I am confused that this has been heavily downvoted, it seems to be straightforwardly true insofar as it goes. While it doesn't address the fundamental problems of embeddedness for AIXI, and the methods described in the comment would not suffice to teach AIXI to protect its brain in the limit of unlimited capabilities, it seems quite plausible that an AIXI approximation developing in a relatively safe environment with pain sensors, repaired if it causes harm to its actuators, would have a better chance at learning to protect itself in practice. In fact, I have argued that with a careful definition of AIXI's off-policy behavior, this kind of care may actually be sufficient to teach it to avoid damaging its brain as well.
Interesting - intuitively it seems more likely to me that a well constructed mind just doesn't develop sophisticated demons. I think plenty of powerful optimization algorithms are not best understood as creating mesa-optimizers. The low-level systems of the human brain like the visual stream don't seem to ever attempt takeover. I suppose one could make the claim that some psychological disorders arise from optimization "daemons" but this seems mostly seems like pure speculation and possibly an abuse of the terminology. For instance it seems silly to describe optical illusions as optimization daemons.
Yes, I mostly agree with everything you said - the limitation with the probabilistic Turing machine approach (it's usually equivalently described as the a priori probability and described in terms of monotone TM's) is that you can get samples, but you can't use those to estimate conditionals. This is connected to the typical problem of computing the normalization factor in Bayesian statistics. It's possible that these approximations would be good enough in practice though.

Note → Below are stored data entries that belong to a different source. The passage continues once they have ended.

Simulation summary

1. Ga1 P1: DFT (r2SCAN) ωTO(Γ) 360 cm-1 [observed: zone-centre TO phonon 366 cm⁻¹ (zincblende, 298 K)]
2. monoclinic CuO [C2/c]: HSEsol enthalpy of formation -0.74 eV atom⁻¹ [observed: formation enthalpy -155.2 kJ/mol (monoclinic, 298 K)]
3. Ba3 O13 V4 [C2/c]: PBE0 calculated Eg 5.46 eV
4. Ba2 In1 Sb1 Se5 [Cmc2₁]: revPBE atomic volume 32.1 Å³ per atom [observed: volume 29.56 Å³/atom (153 K, diffraction)]
5. Ba1 Cu2 Ge1 S4 [P3₁21]: hybrid DFT (HSE06) calculated min. direct gap 2.48 eV [observed: band gap 2.47 eV (powder)]
6. rock-salt TiN [Fm-3m]: optB86b-vdW unit-cell edge length a 4.226 Å [observed: a = 4.242 Å (rock-salt, relaxed)]
7. perovskite KZnF₃: r2SCAN0 enthalpy of formation -2.94 eV atom⁻¹
8. Cs2SnI6 [Fm-3m]: r2SCAN0 enthalpy of formation -1.12 eV atom⁻¹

Calculated properties

| compound | symmetry | case | functional | remark | work function [eV] | expt. |
|---|---|---|---|---|---|---|
| Nb2Co | - | (101) film, about 10 Å thick, with Mn for the outermost Co | SG4 | - | 4.10 | - |
| Hf3Ni2Si4(010) slab | C2/m | 7.8-Å-thick slab | HSE06 | - | 4.42 | - |
| Co3PdNi2(110) slab | P4/mmm | 7.1-Å-thick slab | HISS | doubtful: the cells may be in different spin or electronic states, so their differences needn't come from the stated change | 4.27 | - |
| CaYSeS(11-20) slab | R3m | 4.0-Å-thick slab | LDA | - | 2.88 | - |
| Zr8Au(001) slab | I4/mmm | 8.4-Å-thick slab | r2SCAN+SOC | - | 3.58 | - |
| Sc5Co4Pd(101) slab | P4/mmm | 9.1-Å-thick slab | PBEsol | - | 3.65 | - |
| SnMoSe3Te | Pm | sheet, 2 layers | r²SCAN | doubtful | 5.57 | - |
| VIr2Al8(001) slab | Immm | 16.6-Å-thick slab | r²SCAN | - | 4.71 | - |
| Zr3CoBi(100) slab | P2_1/m | 13.5-Å-thick slab | r²SCAN | - | 3.66 | - |
| TiNb10 | C2/m | (001) surface, 18.5 Å film | r2SCAN+D3(BJ)-ATM | - | 3.69 | - |
| Si7C(100) slab | I-42m | 12.9-Å-thick slab | PBEsol | - | 4.82 | - |
| Zn2Al7(10-10) slab | P-31m | 4.2-Å-thick slab | PBEsol | - | 4.35 | - |
| TaRu5Si4(110) slab | P4/mmm | 6.2-Å-thick slab | PBEsol | - | 4.84 | - |
| Rh2CoSe6(110) slab | C2/m | 14.3-Å-thick slab | HSE06 | - | 5.39 | - |
| SrPd2Au4(100) slab | I4/mmm | 7.0-Å-thick slab | PBEsol | - | 4.60 | - |
| NbMo2(10-10) slab | P-3m1 | 7.8-Å-thick slab | r²SCAN | - | 3.93 | - |
| W5Mo3 | R32 | (10-10) surface, 6.1 Å film | PBEsol | - | 4.54 | - |
| Mg3Ir2PdIn3(10-10) slab | P-62m | 19.9-Å-thick slab | r2SCAN+SOC | - | 4.16 | - |
| CuFeSb | - | (11-20) thin film, ~8 Å thick | HSE06 | doubtful | 4.47 | - |
| RuRhPtAl3(010) slab | Amm2 | 4.2-Å-thick slab | r²SCAN | - | 4.87 | - |
| EuFe2P2(101) slab | I4/mmm | 3.5-Å-thick slab | PBEsol | - | 4.63 | - |
| AgIn4 | I4/m | (110) surface, 14.6 Å film | optB88-vdW | doubtful: the cells may differ in a second way, such as a distortion that only some of them made, so their differences needn't come from the stated change | 4.21 | - |
| ZrTiAg | - | (100) thin film, thickness ~9 Å, Cu replacing the outermost Ag atoms | r²SCAN | doubtful | 3.61 | - |
| hcp Ag(10-11) slab | - | 8.8-Å-thick slab | HSE06 | - | 4.21 | Ag (phase not stated): work function = 4.6 eV (polycrystal, Richardson value with fitted prefactor, thermionic emission) |
| K2TcCl6 | - | (111) thin film, thickness ~11 Å, Ag replacing the outermost K atoms | PBEsol | - | 6.03 | - |
| CoSi(100) slab | Pnma | 5.3-Å-thick slab | HSE06 | doubtful | 4.90 | CoSi (P213): work function = 4.87 eV (polycrystal) |
| Ta3W5 | P4/mmm | (110) surface, 4.5 Å film | PBEsol | - | 4.72 | - |
| Y2ScRh3(101) slab | P4/mmm | 9.4-Å-thick slab | MS1 | - | 2.94 | - |
| TiPd2Sn | - | (100) thin film, ~8 Å slab cut parallel to {110} of the tetragonal parent structure, with Ni occupying the outermost Pd sites | HSE06 | doubtful | 4.14 | - |
| Pt3Ni4(010) slab | Immm | 7.1-Å-thick slab | r²SCAN | - | 5.06 | - |
| 2H-VS2 | P6_3/mmc | two-dimensional (2D) nanosheet, 2-layer stack | r2SCAN+rVV10 | - | 5.92 | - |
| TaCo4Ga3(100) slab | I4/mmm | 4.1-Å-thick slab | HISS | doubtful | 4.39 | - |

In this example, if I knew the Pythagorean theorem and had performed the calculation, I would be certain of the right answer. If I were not able to perform the calculation because of logical uncertainty (say the numbers were large) then relative to my current state of knowledge I could avoid dutch books by assigning probabilities to side lengths. This would make me impossible to money pump in the sense of cyclical preferences. The fact that I could gamble more wisely if I had access to more computation doesn't seem to undercut the reasons for using probabilities when I don't.
Now in the extreme adversarial case, a bookie could come along who knows my computational limits and only offers me bets where I lose in expectation. But this is also a problem for empirical uncertainty; in both cases, if you literally face a bookie who is consistently winning money from you, you could eventually infer that they know more than you and stop accepting their bets. I still see no fundamental difference between empirical and logical uncertainties.